And in the name of the Church, our Mother — our Holy Mother Church, the hierarchy as St Ignatius of Loyola liked to say — in the name of the Church I would like to give you a few simple recommendations. The first is to take the greatest care to build and preserve the communion within the particular Churches where you will go to work. The Way has its own charism, its own dynamic, a gift that like all gifts of the Holy Spirit has a profoundly ecclesial dimension; this means listening to the life of the Churches where your leaders send you, appreciating their riches, suffering through their weaknesses if necessary, and walking together as a single flock under the guidance of the Pastors of the local Churches. Communion is essential: at times it can be better to give up living out in detail what your itinerary would call for, in order to guarantee unity among the brethren who form one ecclesial community, which you must always feel a part of.
Another point: Wherever you may go, it will be good for you to think that the Spirit of God always goes before us.

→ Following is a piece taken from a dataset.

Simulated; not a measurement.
{"step": "CNH* → NH* + C*", "face": "Co(0001)", "about": "Part of a network of reactions for the thermal atomic layer deposition of Co on itself. The slab was cut from the crystal at rev-vdW-DF2's lattice (a = 2.478, c = 4.003 Å), and is 6.0 Å thick, with its lowest 50% of atoms held. It's a magnet in rev-vdW-DF2, with up to 1.7 μB on an atom, and the learned potentials that proposed its structures take no spin. In rev-vdW-DF2's tests of this slab with Cl, CO and an adatom, a finer k-mesh than the energies' moved an energy of adsorption by up to 0.02 eV (1.2%), a wider cell (where the site was the same) by 0.01 eV (0.7%), and more held layers by 0.02 eV (0.9%), where the percentages are of those energies' mean size. r²SCAN+rVV10 makes the clean slab a stronger magnet than rev-vdW-DF2 does (1.80 μB an atom against 1.67), and can stand apart on it: counted from CH₄ and H₂, it puts a C atom 0.67 eV higher, against at most 0.13 on the pure metals without spin.", "method": "Plane-wave PAW DFT in our DFT code. rev-vdW-DF2 made the structures and vibrations, from starts that learned potentials proposed, and r²SCAN+rVV10, optB88-vdW and RPBE are single points on those structures. optB88-vdW is close kin to rev-vdW-DF2, so their agreement shows little, and RPBE has no dispersion, so it binds large fragments too weakly. A star marks what is adsorbed. Each fragment is alone in its cell on a clean face, where a film that grows is crowded and rough. Energies are electronic, with no zero-point energy unless they say so. The slab is Co64, with its lowest 32 atoms held, in a cell of 0.85 nm² by 22.5 Å, with a dipole correction. Its k-mesh is 2×2 shifted for structures and 3×3 shifted for energies, which are extrapolated from a Gaussian smearing of 0.2 eV. Each energy had a search for lower electronic states. rev-vdW-DF2's also tested for a magnet, and the other methods have spin only where it found one. Reactants and products are each at their lowest found, and apart, from runs that aren't among those timed here. Atoms count as bonded within 1.22 times the sum of their covalent radii plus 0.1 Å, and hollows of different stacking aren't told apart.", "search": "The learned potential PET-MAD began 18 scans and 40 guesses with the bonds half made, and refined the lowest, which it also tried at 24 other places. Another learned potential climbed from 32 copies of the lowest tops. DFT tried 3 of the lowest paths, and a lower one may exist. Moves between sites and conformers are taken to be faster than the step. One calculator jumped between all these structures, which is the likely cause of any warning on its trajectory's energy.", "known_errors": ["Against 15 barriers of small molecules on Ru, Rh, Ir and NiAl, derived from measurements (three are those of functionals that match molecular beams, one of them RPBE), the mean absolute error was 0.41 eV (46% of the mean size) in rev-vdW-DF2, 0.50 (55%) in r²SCAN+rVV10, 0.35 (39%) in optB88-vdW and 0.16 (18%) in RPBE. On average rev-vdW-DF2 put the 7 from the gas 0.56 eV (77%) too low, the 5 splittings on the surface 0.29 eV (31%) too low and the 3 recombinations 0.28 eV (22%) too high. In rev-vdW-DF2, 29 differences between them of over 0.2 eV (0.87 on average) were 58% off, and 86% had the right sign. So rev-vdW-DF2 missed our pass mark (0.2 eV and 25%, with differences under 50% off and 85% right in sign). RPBE met it. Trends between faces are barely tested. No measured case had a halogen, a precursor or a large ligand, or was on Mo or a silicide.", "A random 162 steps were searched again on PET-MAD alone, about three times as hard and from another seed. In rev-vdW-DF2 its top was over 0.1 eV lower (about 14% of a typical barrier) in 24, and that much higher in 11. Only 10 of the lower ones were converged saddles that lead to the products, and those were at most 0.5 eV lower.", "As a test of the program alone, VASP made r²SCAN+rVV10 single points on the same structures for 83 steps of smaller fragments without spin. Its barriers differed from our DFT code's by a mean 0.003 eV (0.5% of their mean size), and by at most 0.01."], "outcome": "The top is a saddle that was converged on DFT's forces, with a negative curvature along its mode. DFT relaxations from its two sides gave the structures before and after it.", "top_above_the_reactants_eV": {"rev-vdW-DF2": 1.19, "r²SCAN+rVV10": 1.3, "optB88-vdW": 1.27, "RPBE": 1.57, "range": "0.38 eV, 29% of their mean size (0.11 eV without RPBE)"}, "reaction_energy_eV": {"rev-vdW-DF2": -0.28, "r²SCAN+rVV10": 0.13, "optB88-vdW": -0.23, "RPBE": 0.18, "range": "0.46 eV, 224% of their mean size (0.41 eV without RPBE)", "signs": "differ"}, "rates": {"about": "By transition-state theory, at kT/h over the highest in free energy of the top and the two sides, with no tunnelling, diffusion or count of equivalent paths. Where two fragments meet, a constant is per site, and is to be multiplied by both coverages. The adsorbate's atoms vibrate harmonically on a rigid slab, with imaginary modes and those under 50 cm⁻¹ raised to that, which understates the entropy of what is loosely bound.", "°C": [200, 300, 400], "forward": {"rev-vdW-DF2_zero_point_change_to_the_top_eV": -0.01, "rev-vdW-DF2_prefactor_over_the_top_at_300_°C_per_s": "6.0e+11", "log10_rate_constant_per_s": {"rev-vdW-DF2": [-0.8, 1.3, 2.9], "r²SCAN+rVV10": [-2.0, 0.4, 2.0], "optB88-vdW": [-1.6, 0.7, 2.3], "RPBE": [-4.9, -2.0, 0.0], "range": [4.1, 3.3, 2.9], "range_without_RPBE": [1.2, 0.9, 0.9]}}, "backward": {"rev-vdW-DF2_zero_point_change_to_the_top_eV": -0.03, "rev-vdW-DF2_prefactor_over_the_top_at_300_°C_per_s": "1.4e+13", "log10_rate_constant_per_s": {"rev-vdW-DF2": [-2.3, 0.5, 2.4], "r²SCAN+rVV10": [0.9, 3.1, 4.6], "optB88-vdW": [-2.5, 0.3, 2.3], "RPBE": [-1.4, 1.2, 3.0], "range": [3.4, 2.8, 2.3], "range_without_RPBE": [3.4, 2.8, 2.3]}}}, "in_rev-vdW-DF2": {"apart": {"CNH*": "C to 3 Co", "C*": "C to 3 Co", "NH*": "N to 3 Co"}, "along_the_path": {"before": {"eV_against_the_top_on_the_structures_mesh": -1.11, "parting_C1–N2_Å": 1.33, "bonded": "C to 3 Co; N to 3 Co"}, "top": {"eV_against_the_top_on_the_structures_mesh": 0.0, "parting_C1–N2_Å": 1.82, "bonded": "C to 3 Co; N to 3 Co"}, "after": {"eV_against_the_top_on_the_structures_mesh": -1.26, "parting_C1–N2_Å": 2.83, "bonded": "C to 3 Co; N to 3 Co"}}, "at_the_top": {"bonds_to_the_slab_Å": {"C1–Co(s)": [1.78, 1.8, 1.95], "N2–Co(s)": [1.88, 1.9, 2.13]}, "own_bonds_Å": {"C1–N2": 1.82, "N2–H3": 1.02}, "bader_charge_e": -1.04, "bader_charges_e": {"C1": -0.47, "N2": -0.98, "H3": 0.41}, "work_function_eV": {"clean": 5.21, "with_it": 4.9}, "d_band_centre_of_the_bonded_atoms_when_clean_eV": -1.39, "moment_of_the_cell_μB": {"clean": 106.89, "with_it": 104.68}, "largest_move_of_a_slab_atom_Å": 0.2, "wavenumbers_cm-1": "573i 178 387 505 528 547 648 848 3391", "structure_Å": "C1 0.00 0.00 1.06; N2 -0.89 1.57 1.31; H3 -0.82 1.71 2.32; Co(s) 1.47 -0.91 0.13; Co(s) 0.41 1.35 -0.06; Co(s) -1.05 -1.00 0.04; Co(s) -0.98 3.32 0.11; Co(s) -2.26 1.15 0.09"}}, "run_times": ["a search for a fragment's poses with the learned potential PET-MAD (67 atoms): 118 s on 16 vCPUs (Intel Xeon).", "a search for a step's saddles with the learned potential PET-MAD (67 atoms): 811 s on 16 vCPUs (AMD EPYC).", "rev-vdW-DF2 search for a saddle and its ends in our DFT code, with the learned potential PET-MAD choosing the steps, 2 runs (67 atoms): 569 to 1,852 s each on 16 vCPUs (AMD EPYC, Intel Xeon).", "rev-vdW-DF2 relaxation of a slab in our DFT code (64 atoms): 82 s on 16 vCPUs (Intel Xeon).", "rev-vdW-DF2 single point on a slab in our DFT code, with a search for lower electronic states, 3 runs (64 to 67 atoms): 138 to 294 s each on 16 vCPUs (Intel Xeon).", "r²SCAN+rVV10 single point on a slab in our DFT code, with a search for lower electronic states, 2 runs (64 to 67 atoms): 241 to 303 s each on 16 vCPUs (AMD EPYC).", "optB88-vdW single point on a slab in our DFT code, with a search for lower electronic states, 2 runs (64 to 67 atoms): 212 to 277 s each on 16 vCPUs (AMD EPYC, Intel Xeon).", "RPBE single point on a slab in our DFT code, with a search for lower electronic states, 2 runs (64 to 67 atoms): 124 to 393 s each on 16 vCPUs (AMD EPYC, Intel Xeon).", "searches for saddles and their ends with a learned potential, and not DFT (67 atoms): 13 s on one shared H100.", "rev-vdW-DF2 force constants of an adsorbate by finite differences in our DFT code (67 atoms): 1,016 s on 16 vCPUs (Intel Xeon)."]}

This is important: the Lord always goes before us! Think of Philip, when the Lord sends him by that road where he meets an administrator seated in his chariot (cf. Acts 8:27-28). The Spirit arrived before him: he was reading the prophet Isaiah and did not understand it, but his heart was fervent. Thus, when Philip approaches, he is ready to be catechized and baptized. The Spirit always arrives before us; God arrives there always before we do! Even in the furthest places, even in the most diverse cultures, God sows the seeds of his Word everywhere. Hence the need to pay special attention to the cultural context in which you families will go and work: it is often an environment very different than that from which you come. Many of you will take the trouble to learn the local language, at times difficult, and this effort is admirable. Much more important will be your commitment to “learning” the cultures you encounter, knowing how to recognize the need for the Gospel that is present everywhere, but also that action that the Holy Spirit has accomplished in the life and the history of every people.

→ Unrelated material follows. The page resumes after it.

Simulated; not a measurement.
{"film": "amorphous InGaZnO₄", "defect": "one F in place of an O", "series": "F atoms in place of O in amorphous InGaZnO₄, from site to site", "method": "Plane-wave PAW DFT in our DFT code, at the one k-point (¼, ¼, ¼) and at the film's own fixed lattice. r²SCAN found the structures, with the middle of a smooth cutoff at 330 eV in the searches and then at 540 eV. HSE06, DD-PBE0 and HISS are single points at those structures, at 510 eV. DD-PBE0 has 1/ε∞ = 0.276 of exact exchange, by the film's calculated ε∞, and HISS is a double range-separated hybrid. An even number of electrons was relaxed without spin, and then tested for a lower magnetic state in r²SCAN, but not in the hybrids. \"HSE06, relaxed\" is no single point, but has each structure converged again in HSE06. At each charge DFT relaxed starting structures about the site. Where a first round of those gave a form of the wanted sort, with an even number of electrons, a learned potential proposed more. The lowest form of that sort was taken, which needn't be the lowest in the cell. Where hops were searched, it then settled, step by step, into any lower minimum that it reaches, with its charge kept, over less than 0.2 eV or before any hop. The film wasn't annealed about it. At +1 it's the ion F⁻ at the chosen O's site, or within 2.5 Å of it. At −1, r²SCAN searched for a form that traps two further electrons on metals, of which one lies within 4.2 Å of that site or of the ion. Its starts had the ion at or beside its site, so its parting into a neutral vacancy and a distant ion wasn't searched. Where there is none, or the level (+1/−1) lies over the conduction edge, it's a shallow donor as far as this search shows, and any such trap is at most metastable. Charge 0 wasn't searched, since all three traps of one electron that we tested gave it to the band in a larger cell. A formation energy has the Fermi level at the same method's conduction edge, counts F from ½F₂ and O from ½O₂ at rest, and has Kumagai and Oba's correction for a charge's images. A level (q/q′) is the Fermi level at which those charges' lowest forms tie. Unless they say otherwise, levels are counted from the same method's conduction edge in the perfect cell, with its atoms at rest, so a positive one is in the band. The valence edge is that cell's highest filled level, and a level under it means that the holes would rather be in the band. Two charges' forms may lie at different places, and what is calculated from both then includes the energy of that move. The edges are from a 2×2×2 mesh through Γ. Electrons that spread over more than a quarter of the atoms are the band's, and give no value. Atoms' charges and spins, lengths and harmonic wavenumbers are r²SCAN's, the last with all but the defect's own atoms held. A free energy adds the ideal gases, those atoms' modes and an O₂'s spin states, less the chosen O's three modes for each O of the film that those atoms include or replace, and no other change in the film's vibrations or edges. To see whether the glass itself had relaxed, each of r²SCAN's forms was undone and relaxed, which can miss a gain. A form one hop away wasn't, and may include one. It's the end of a hop that was recorded, and others may end lower. In, Ga and Zn count as bonded to O, F or N within 2.65, 2.35 and 2.5 Å, and to Cl within 0.35 more. Two anions are bonded within 2.1 Å, or 2.3 with Cl. A metal's count of O leaves out an added O₂. Its bond to O is broken or made if it passes that length by 0.15 Å on both sides. Coordinates are in Å from the middle of the defect's anions, or from the O that has most of a lone hole, as are a form's distances to the chosen site and to other forms. The film's change leaves out any atom that is added or taken out, with its bonds.", "film's_making": "The film is modelled by 8 cubic, periodic and stoichiometric cells of 168 atoms, with no surface and no hydrogen of their own. A learned potential cooled each from a melt, at 10 K/ps from 1,900 to 700 K, at no pressure. r²SCAN relaxed the cells to zero pressure, though a cube keeps a shear stress of about 1 GPa, and aged them: it put a vacancy (neutral, and +2) or a proton at each O, or a hydride beside each metal atom, relaxed, undid that and relaxed again, and kept any form that was over 0.04 eV lower with no O–O or metal–metal bond. A wider search can still find lower ones. A sputtered or ALD film isn't made so, and its structure may differ.", "known_errors": "At 30 sites of ten such defects in three compositions, r²SCAN's search was repeated with up to twice the starts and other random shakes. Of their 55 forms, 51 kept their energy within 0.05 eV. The other four differed by 0.3 to 0.5 eV (20 to 35% of r²SCAN's mean gap), two each way, so a search can miss a lower form. The two that fell were among the five traps beside F or Cl, so the level (+1/−1) may well be too high, there by 0.15 eV. A neutral vacancy at the site, with the ion at the best place that was found for an added one, is often lower than the form at −1. Built and relaxed at ten sites each, and where it kept its electrons, it was up to 0.15 eV lower for F, but 1.0 to 1.7 at five of Cl's, which would lower the level by 35 to 60% of that gap. In cells four times as large, relaxed again in r²SCAN at the lower cutoff and with no new search, 55 formation energies moved by 0.13 eV, and 39 levels by 0.12 (root mean squares; both about 9% of that gap). Those of charged added O, of two holes and of two trapped electrons moved by up to 0.5. Those figures leave out five more traps of two electrons, which were tried later as they seemed frail. Of all ten, two of the four whose filled level lay within 0.55 eV of r²SCAN's conduction edge gave their electrons to the band there, and none of the six deeper ones did. At the same structures, 16 r²SCAN levels differed in VASP by 0.04 eV, and 47 formation energies by 0.08 (root mean squares; 3 and 6% of that gap). From each method's conduction edge, 27 two-electron levels of added O, and of N, F or Cl in an O's place, lay on average 0.60 eV higher in r²SCAN than in the RPA with G₀W₀'s edge, and 0.42 higher in HSE06 (20 and 14% of G₀W₀'s gap). DD-PBE0's and HISS's differed from the RPA's by 2 and 4% of it (root mean squares).", "lab_check": "No energy or level of this defect in an amorphous film was compared with a measurement, so those and their trends with composition are unchecked. In crystals, the enthalpies of making ZnF₂ and GaF₃ from their metals' oxides and F₂, with O₂ given off, were compared with measured ones, at 298 K and with r²SCAN's harmonic modes. HSE06's were 2.5% off (0.05 eV for each F; a root mean square), within our bar of 0.2 eV, r²SCAN's and DD-PBE0's 3%, and HISS's 6%. In crystalline In₂O₃ and ZnO, r²SCAN's search found no form that traps further electrons. That agrees with measured films of In₂O₃ and (Mg,Zn)O, in which F is a shallow donor, though most of their F gives no carrier. HSE06's gap of amorphous InGaZnO₄ is 21% under measured ones, and DD-PBE0's and HISS's are 8 to 9% over.", "cell": {"atoms": "In24 Ga24 Zn24 O96", "side_Å": 12.92, "film's_density_g/cm³": 5.84}, "site": "cell 3, site 145 (Ga2Zn), an O that was chosen at random, apart from its cell's others", "that_O_in_the_perfect_film": {"its_metals_(and_how_many_O_each_has)": "Ga at 1.85 Å (5 O), Ga at 1.86 Å (4 O), Zn at 2.11 Å (5 O)", "Bader_charge_e": -1.3, "electron's_potential_energy_over_the_mean_at_O_eV": 0.3, "atoms_within_3.5_Å_of_it_xyz": "O 0.00 0.00 0.00; Ga -0.89 -1.54 0.51; Ga 1.25 0.63 1.21; Zn -0.90 1.91 -0.11; O 0.93 2.44 0.87; O -1.68 1.67 1.68; O 0.70 -2.52 1.33; O 0.51 0.31 2.91; O -2.83 -1.20 -0.26; O -1.82 -1.34 2.17; O -0.90 -3.04 -0.66; O -2.12 1.88 -1.67; O 3.08 0.59 1.01; O 2.69 0.32 -1.93; Zn 0.25 -2.43 -2.29; Ga -1.40 0.27 3.05; O -1.62 -1.32 -2.67; O 2.00 -2.43 -1.31"}, "cell's_gap_eV": {"r²SCAN": 1.26, "HSE06": 2.38, "DD-PBE0": 3.33, "HISS": 3.27, "HSE06, relaxed": 2.4}, "calculated_static_permittivity_in_the_correction": 13.1, "charges": [{"charge": "+1", "starting_structures": "26", "it_is": "a fluoride ion", "its_anions": [{"atom": "F", "its_metals_(and_how_many_O_each_has)": "Ga at 1.85 Å (4 O), Zn at 2.20 Å (4 O)", "Bader_charge_e": -0.78}], "from_the_chosen_site_Å": 0.25, "film's_change": {"furthest_move": "Ga by 1.11 Å", "move_over_0.5_Å": "1 Ga, 1 O and 1 Zn", "bonds_broken": "1 In–O and 1 Zn–O", "bonds_made": "2 Ga–O and 1 Zn–O"}, "atoms_within_3.5_Å_xyz": "F 0.00 0.00 0.00; Ga -0.76 -1.55 0.67; Zn -0.67 2.09 0.15; O -1.54 1.57 1.78; O -2.66 -1.19 -0.12; O 0.85 -2.46 1.44; O -1.87 1.94 -1.49; O 1.14 2.53 1.34; O -0.72 -3.01 -0.55; O -1.66 -1.35 2.31; Ga 1.93 1.12 2.26; O 0.66 0.12 3.11; O -1.45 -1.28 -2.55; Zn 0.48 -2.38 -2.17; Ga -1.24 0.28 3.18; In -2.96 0.11 -1.81; O 2.23 -2.38 -1.20", "its_own_atoms'_wavenumbers_cm⁻¹": [442, 225, 170], "formation_energy_eV": {"r²SCAN": -1.23, "HSE06": -1.08, "DD-PBE0": -0.7, "HISS": -0.79, "HSE06, relaxed": -1.0}, "of_which_the_images'_correction_in_r²SCAN_eV": 0.07, "to_add_for_a_free_energy_eV": {"against": "1 bar of F₂ and 0.2 bar of O₂", "100 °C": -0.08, "250 °C": -0.11, "400 °C": -0.14}}, {"charge": "−1", "starting_structures": "54, of which 28 shared their charge with a band, or had no bond to hold it", "it_is": "a fluoride ion, with two electrons trapped near it", "its_anions": [{"atom": "F", "its_metals_(and_how_many_O_each_has)": "Ga at 1.82 Å (4 O)", "Bader_charge_e": -0.79}], "trapped_electrons": {"of_the_highest_filled_level": "Ga with 3 O has 21% (and gains 0.71 e), Zn with 3 O has 19% (and gains 0.46 e)", "closest_of_those_metals": "Ga–Zn at 2.48 Å, against 3.02 in the perfect film"}, "from_the_chosen_site_Å": 0.31, "film's_change": {"furthest_move": "O by 2.20 Å", "move_over_0.5_Å": "11 O, 2 Ga, 3 In and 4 Zn", "bonds_broken": "2 In–O, 3 Ga–O and 4 Zn–O", "bonds_made": "1 In–O, 3 Ga–O and 5 Zn–O"}, "atoms_within_3.5_Å_xyz": "F 0.00 0.00 0.00; Ga -0.67 -1.63 0.48; Zn -0.53 2.51 0.46; O -2.61 -1.25 -0.24; O -1.51 1.57 1.94; O 0.94 -2.48 1.30; Ga -0.88 0.12 2.87; O -1.54 -1.44 2.14; O 0.96 0.03 2.94; O -1.97 2.03 -1.31; O -0.66 -3.07 -0.71; O -1.42 -1.28 -2.68; In -2.82 0.17 -1.81; Zn 0.45 -2.37 -2.37; O 2.20 -2.21 -1.33; Ga 2.13 1.29 2.33; O 2.81 0.60 -1.96; O 1.29 2.78 1.69", "its_own_atoms'_wavenumbers_cm⁻¹": [477, 180, 155], "trapped_electrons'_Kohn–Sham_level_from_the_conduction_edge_eV": {"r²SCAN": -0.77, "HSE06": -1.45, "DD-PBE0": -2.31, "HISS": -2.03, "HSE06, relaxed": -1.49}, "formation_energy_eV": {"r²SCAN": -0.86, "HSE06": -1.06, "DD-PBE0": -1.47, "HISS": -1.42, "HSE06, relaxed": -1.1}, "of_which_the_images'_correction_in_r²SCAN_eV": 0.05, "to_add_for_a_free_energy_eV": {"against": "1 bar of F₂ and 0.2 bar of O₂", "100 °C": -0.09, "250 °C": -0.12, "400 °C": -0.16}}], "between_the_charges'_forms_in_r²SCAN_Å": {"+1 and −1": 0.1}, "levels_from_the_conduction_edge_eV": {"(+1/−1)": {"r²SCAN": 0.19, "HSE06": 0.01, "DD-PBE0": -0.38, "HISS": -0.31, "HSE06, relaxed": -0.05}}, "stablest_of_these_charges_at_the_conduction_edge,_before_any_hop": {"r²SCAN": "+1", "HSE06": "+1", "DD-PBE0": "−1", "HISS": "−1", "HSE06, relaxed": "−1"}, "those_methods_agree_on_it": false, "formation_energy_of_this_site's_bare_vacancy,_before_any_settling_elsewhere,_by_charge_eV": {"+2": {"r²SCAN": 3.31, "HSE06": 3.54, "DD-PBE0": 4.37, "HISS": 4.5, "HSE06, relaxed": 3.66}, "0": {"r²SCAN": 3.51, "HSE06": 3.39, "DD-PBE0": 3.44, "HISS": 3.73, "HSE06, relaxed": 3.4}}, "energy_of_filling_it_from_½F₂,_with_electrons_at_the_conduction_edge_eV": {"from charge 0 to +1": {"r²SCAN": -4.74, "HSE06": -4.47, "DD-PBE0": -4.14, "HISS": -4.52, "HSE06, relaxed": -4.4}, "from charge +2 to +1": {"r²SCAN": -4.54, "HSE06": -4.62, "DD-PBE0": -5.07, "HISS": -5.29, "HSE06, relaxed": -4.66}}, "notes": ["At charge −1, the film doesn't go back once the defect is undone, but in r²SCAN stays 0.33 eV over where it began.", "In r²SCAN and HSE06 it's a shallow donor here, unless the ion can leave its site behind, and this form at −1 is at most metastable."], "note_on_the_runs": "A run of rough relaxations has up to four, with the time of all and the steps of the longest.", "run_times": ["rough r²SCAN relaxations of a search, in our DFT code, 33 runs (168 atoms): 67 to 2,342 s each on 4 vCPUs (AMD EPYC, Intel Xeon).", "relaxations with a learned potential, and not DFT (168 atoms): 5 s on one shared H100.", "r²SCAN relaxation and single point, in our DFT code, 5 runs (168 atoms): 182 to 628 s each on 8 vCPUs (AMD EPYC, Intel Xeon).", "single points in HSE06, DD-PBE0, HISS, with the search for lower states, in our DFT code, 2 runs (168 atoms): 42 to 44 s each on one H100.", "HSE06 relaxation and single point, in our DFT code, 2 runs (168 atoms): 32 to 35 s each on one H100.", "r²SCAN force constants by finite differences, in our DFT code, 3 runs (168 atoms): 295 to 543 s each on 8 vCPUs (AMD EPYC, Intel Xeon).", "the molecule F₂ in each method, with its modes, in our DFT code (2 atoms): 120 s on 8 vCPUs (AMD EPYC).", "the molecule O₂ in each method, in our DFT code (2 atoms): 231 s on 8 vCPUs (AMD EPYC).", "single points in HSE06, DD-PBE0, HISS, with the search for lower states, in our DFT code (168 atoms): 38 s on one H200.", "HSE06 relaxation and single point, in our DFT code (168 atoms): 26 s on one H200.", "single points in r²SCAN, HSE06, DD-PBE0, HISS, with the search for lower states, in our DFT code (168 atoms): 125 s on one H200.", "single points in HSE06, with the search for lower states, in our DFT code (168 atoms): 37 s on one H200."]}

And finally, I exhort you to take loving care of one another, especially the weakest among you. The Neocatechumenal Way, as way of discovering one’s own Baptism, is a necessary path, along which a brother or sister can find unforeseen challenges. In these cases, the exercise of patience and mercy by the community is a sign of maturity in the faith. The freedom of each one of you must not be forced, and it must be respected even if one chooses to seek, outside the Way, other forms of Christian life that may help him or her to grow in their answer to the Lord’s response.
Dear families, dear brothers and sisters, I encourage you to carry the Gospel of Jesus Christ everywhere, even to those most de-Christianized, especially in the margins of life. Evangelize with love; bring God’s love to all. Tell all those you meet on the streets of your mission that God loves man as he is, even with his limitations, with his mistakes, even with his sins. That is why he sent his Son, that he might take our sins onto himself. May you be messengers and witnesses of the infinite goodness and inexhaustible mercy of the Father.
I entrust you to our Mother, Mary, that she may always inspire and support your apostolate. In the school of this tender Mother, may you be zealous and joyful missionaries. Never lose the joy, go forward!